There are also, broadly speaking, “implementation” considerations — making sure the data pipeline is well-defined, collecting the data and making sure it’s stored and formatted in a way that makes it easy to analyze. If the model is going into a production codebase, that also means making it consistent with the company’s tech stack and making sure the code is as clean as possible.
Before any analysis can begin, “you’ve got to make sure that your customer information is correct,” said Ahmed, who helped build analytics applications for Amazon and the Federal Reserve before transitioning to data-related corporate training. “And that involves a lot of steps — updating the data, aggregating raw data in various ways, and even just getting it into a readable form in a database.”
Ahmed’s central breakdown is, of course, second nature to data professionals, but it’s instructive for anyone else needing to grasp the central difference between data science and data engineering: design vs. implementation. Data scientists design the analytical framework; data engineers implement and maintain the plumbing that allows it.
Data Scientist vs. Data Engineer
Why are such technical distinctions important, even to data laypeople? Because few business professionals — and even fewer business leaders — can afford to be data laypeople anymore.
“If executives and managers don’t understand how data works, and they’re not familiar with the terminology and the underlying approach, they often treat what’s coming from the data side like a black box,” Ahmed said. “They may not fully appreciate what to look for in terms of how to evaluate results.”
What, Exactly, Do Data Scientists and Data Engineers Do?

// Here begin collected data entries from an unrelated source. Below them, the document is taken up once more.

DFT results

## NiPtCo6 (space group C2/m)
DFT (PBEsol) results
V/N: 11.1 A^3/atom

## β-mercury(II) sulfide (space group F-43m), +3.6% strain applied along the [110] axis
DFT (PBEsol) results
V/N: 25.7 A^3/atom
experiment: unstrained HgS (F-43m): volume 25.05 Å³/atom (diffraction)

## Co3V (space group I4/mmm)
PET-OMat-S (machine-learned potential) results
V/N: 11.1 A^3/atom
experiment: Co3V (P6/mmm): volume 11.21 Å³/atom (diffraction)

## Sc3InB2N6 (space group Amm2)
r2SCAN meta-GGA results
V/N: 10.9 A^3/atom

## C7H8S (space group P21), +1.2% biaxial strain in the (010) plane
rVV10 results
V/N: 10.2 A^3/atom

## SnGe2STe2 (space group P-3m1), at 1 gigapascals
r2SCAN meta-GGA results
V/N: 25.4 A^3/atom

## silver aluminum disulfide (space group Amm2)
r2SCAN meta-GGA results
V/N: 21.1 A^3/atom
experiment: AgAlS2 (P3m1): volume 18.14 Å³/atom (diffraction)

## alpha-strontium monoaluminate, (010) biaxial strain, ε = -1%
rigid-ion Morse (force field) results
V/N: 13.1 A^3/atom
experiment: unstrained SrAl2O4 (P21): volume 13.71 Å³/atom (diffraction)

## Fe2S3 (space group C2/m)
HSE06 hybrid DFT results
remark: doubtful: the cell isn't fully relaxed
V/N: 16.8 A^3/atom

## Cu2MnGeSe4 (space group I-42m)
HSE06 hybrid DFT results
V/N: 22.8 A^3/atom

## Zr3NbO8 (space group Pmm2)
r2SCAN meta-GGA results
V/N: 11.1 A^3/atom

## Rb2CaMgSb2 (space group P-4m2), +0.5% uniaxial strain along [001]
HSE06 hybrid DFT results
V/N: 37.6 A^3/atom

## Pt5W (space group P4/mmm)
r2SCAN meta-GGA results
V/N: 15.4 A^3/atom

## C2H6Br5SeTa (space group Cmc21), at 1 gigapascals
HSE06+D3(BJ) results
V/N: 17.9 A^3/atom

## Cs2NaNbOH5 (space group I4mm)
r2SCAN meta-GGA results
V/N: 18.2 A^3/atom

## Ti2PSb (space group P63/mmc)
optB88-vdW results
V/N: 18.4 A^3/atom

## Ni4PdCo2Mn (space group Pmmm)
MACE-MPA-0 (machine-learned potential) results
V/N: 11.8 A^3/atom

## Hg4STe3 (space group P-43m), (001) biaxial strain, ε = +1.5%
r2SCAN meta-GGA results
V/N: 33.3 A^3/atom

## Pt5Yb (space group P6/mmm)
DFT (PBEsol) results
V/N: 17.6 A^3/atom

## Ge8SiC7 (space group P3m1), (0001) biaxial strain, ε = +1.6%
GFN1-xTB (tight binding) results
V/N: 14.6 A^3/atom

## NbCr3C4 (space group Pm-3m), -2% biaxial strain in the (001) plane
PET-OMat-S (machine-learned potential) results
V/N: 9.2 A^3/atom

## Au6Ni5 (space group Immm)
MACE-MPA-0 (machine-learned potential) results
V/N: 15.3 A^3/atom

## strontium tin oxide (space group Imma)
rigid-ion Morse (force field) results
V/N: 13.4 A^3/atom
experiment: SrSnO3 (Pnma): volume 13.07 Å³/atom (diffraction)

## AlFeLa2O6 (space group C2/m), (001) biaxial strain, ε = +3%
r2SCAN meta-GGA results
V/N: 12.0 A^3/atom

## Hf2TiSe6 (space group R-3)
HSE06+D3 results
V/N: 24.4 A^3/atom

## Nb4SiC5 (space group R3m)
rev-vdW-DF2 results
V/N: 12.5 A^3/atom

## Sn4SiGe3 (space group R3m)
DFT-LDA results
V/N: 27.9 A^3/atom

## GaNiRu2Zr4 (space group R-3m)
SevenNet-0 (machine-learned potential) results
V/N: 17.9 A^3/atom

## Sc5Bi4S (space group I4/mmm)
BEEF-vdW results
V/N: 26.1 A^3/atom

## AlZnV4C2 (space group P-6m2), +1% strain applied along the [1-100] axis
HSE06 hybrid DFT results
V/N: 11.8 A^3/atom

## C10H15N3S8 (space group P1)
rVV10 results
V/N: 12.7 A^3/atom

## BiAuRb2 (space group Cmcm)
PET-OMat-S (machine-learned potential) results
V/N: 41.5 A^3/atom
Computed values

According to r²SCAN, SnHgAg₂S₂Se₂ [P1] has an average volume per atom of 26.4 Å³/atom. At the r²SCAN level, Hf3RhCo2 [Cmmm] shows an average volume per atom of 15.9 Å³/atom. According to CHGNet 0.3.0 (machine-learned potential), HgS [Pmn2₁] has an average volume per atom of 26.7 Å³/atom. As measured, HgS (F-43m) has a volume of 25.05 Å³/atom (diffraction). At the PET-MAD-S 1.6 (machine-learned potential) level, PbS2 [Pa-3] shows an average volume per atom of 27.6 Å³/atom. At the GGA-PBEsol level, Ca₄S₃ [R3̄m] shows an average volume per atom of 25.1 Å³/atom. At the MACE-MPA-0 (machine-learned potential) level, C14 Laves phase V₂Ta shows an average volume per atom of 15.2 Å³/atom. In the lab, V2Ta (Fd-3m) shows a volume of 15.29 Å³/atom (diffraction). At the GFN1-xTB (tight binding) level, Ga₃Al₃P₅As [P1] shows an average volume per atom of 22.0 Å³/atom. According to r²SCAN, ZrGe [Cmcm] has an average volume per atom of 18.8 Å³/atom.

Within r²SCAN, an O atom (bonded to 1 In, 1 Ga and 1 Zn at 1.83 to 2.07 Å) in amorphous InGaZnO4 of low density (5.24 g/cm³) (defect-free, quenched sample 7) (remark: such values missed their lab check; a learned potential made the glass) is found to have a quadrupole coupling C_Q of ¹⁷O of 5.83 MHz and a field-gradient asymmetry η of 0.04.
An O atom (bonded to 1 In, 1 Ga and 1 Zn; 2.58 Å from the defect) at an O vacancy holding one H (charge +1; as H on metal; the missing O was bonded to 3 In and 1 Ga; nearest metals In at 2.0 Å, In at 2.2 Å, In at 2.3 Å, Ga at 2.8 Å and Zn at 3.2 Å) in amorphous In-Ga-Zn oxide (In:Ga:Zn = 3:1:2) was studied in r²SCAN (remark: such values missed their lab check; a learned potential made the glass), where its quadrupole coupling C_Q of ¹⁷O equals 4.56 MHz and its field-gradient asymmetry η equals 0.35.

Within DFT-r2SCAN, Cd5S4Se [I4/m] (uniaxial strain ∥ [001]: -2%) is found to have a median of the optical transition energies of 4.904 eV, an energy difference ΔE with respect to the unstrained lattice of 3.177 meV per atom and a longitudinal stress in uniaxial tension (+) or compression (−) of -2.341 GPa.
Within LAK, Mg2AsN3 [Cmc2_1] (under +1.12% shear between [100] and [001]) is found to have a median of the optical transition energies of 9.086 eV.
Within mTASK, HfV2WO10 [P4] is found to have a median of the optical transition energies of 6.363 eV.
kesterite Cu2ZnGeS4 [I-4] (-3% uniaxial strain along [110]) was studied in DFT-PBEsol, where its median of the optical transition energies equals 4.006 eV, its energy difference ΔE with respect to the unstrained lattice equals 5.420 meV per atom and its longitudinal stress in uniaxial tension (+) or compression (−) equals -3.090 GPa.
Within r2SCAN+D3(BJ), HfO3 [Cmcm] (+1% biaxial strain in the (010) plane, other dimensions held) is found to have a median of the optical transition energies of 9.986 eV, an energy difference ΔE with respect to the unstrained lattice of 2.217 meV per atom and a mean in-plane stress σ∥ (positive = tensile) of 3.611 GPa.
Within DFT-r2SCAN, ZnInAsSe [R3m] is found to have a median of the optical transition energies of 4.451 eV.
Cd2HgSe2Te [P3m1] was studied in DFT-r2SCAN, where its median of the optical transition energies equals 3.468 eV.
Cd3HgS4 [Amm2] (+1.5% biaxial strain parallel to (010), zero out-of-plane strain) was studied in v2-sregTM, where its median of the optical transition energies equals 4.954 eV.
Within DFT-PBEsol, Na2BeGeP2 [P3m1] (lattice parameters set to Na2BeGeAs2 values) is found to have a median of the optical transition energies of 3.278 eV.
Within DFT-PBEsol, Sb2O3 [R-3c] is found to have a median of the optical transition energies of 5.472 eV.
Within DFT-PBEsol, Ba3V2O8 [R-3m] (-1% uniaxial strain along [1-100]) is found to have a median of the optical transition energies of 7.437 eV, an energy difference ΔE with respect to the unstrained lattice of 0.475 meV per atom and a longitudinal stress in uniaxial tension (+) or compression (−) of -0.811 GPa.
Within SG4, MgCd2Zn2O5 [F222] is found to have a median of the optical transition energies of 3.826 eV.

Task: estimate the N12 result for Sc6ZnCd4Si (Amm2) (remark: doubtful: it includes the strain energy of another functional's geometry).
Answer: excess enthalpy over a mechanical mixture of Cmmm Sc6Zn5Si and Cmmm Sc6Cd5Si 20.62 meV/atom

DFT results

With ωB97X, we obtain for the osmium oxide OsO₄ in C2/c (under an applied pressure of 1.5 GPa) a calculated smallest direct gap of 9.556 eV and a median energy of the optical transitions of 13.05 eV.
With TASK, we obtain for PtI₂Br in C2/c ((001) biaxial strain, ε = +2%) a calculated smallest direct gap of 0.569 eV.
With HSE, we obtain for Ga4NP2As in Pmm2 a calculated smallest direct gap of 0.952 eV.
Calculations on B2SbAs in Cm with HSE12s yield a calculated smallest direct gap of 1.215 eV and a hole mass (harmonic mean over directions) of 0.280 m_e.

The mainstreaming of data science and data engineering — when appending all business decisions with “data-driven” became fashionable — is still a relatively recent phenomenon. But core principles of each have existed for decades. “The volume of data has really exploded, and the scale has increased, but most of the techniques and approaches are not new,” Ahmed said.
For instance, age-old statistical concepts like regression analysis, Bayesian inference and probability distribution form the bedrock of data science. The statistics component is one of three pillars of the discipline, explained Zach Miller, lead data scientist at CreditNinja, to Built In in March. “One is programming and computer science; one is linear algebra, stats, very math-heavy analytics; and then one is machine learning and algorithms,” he said.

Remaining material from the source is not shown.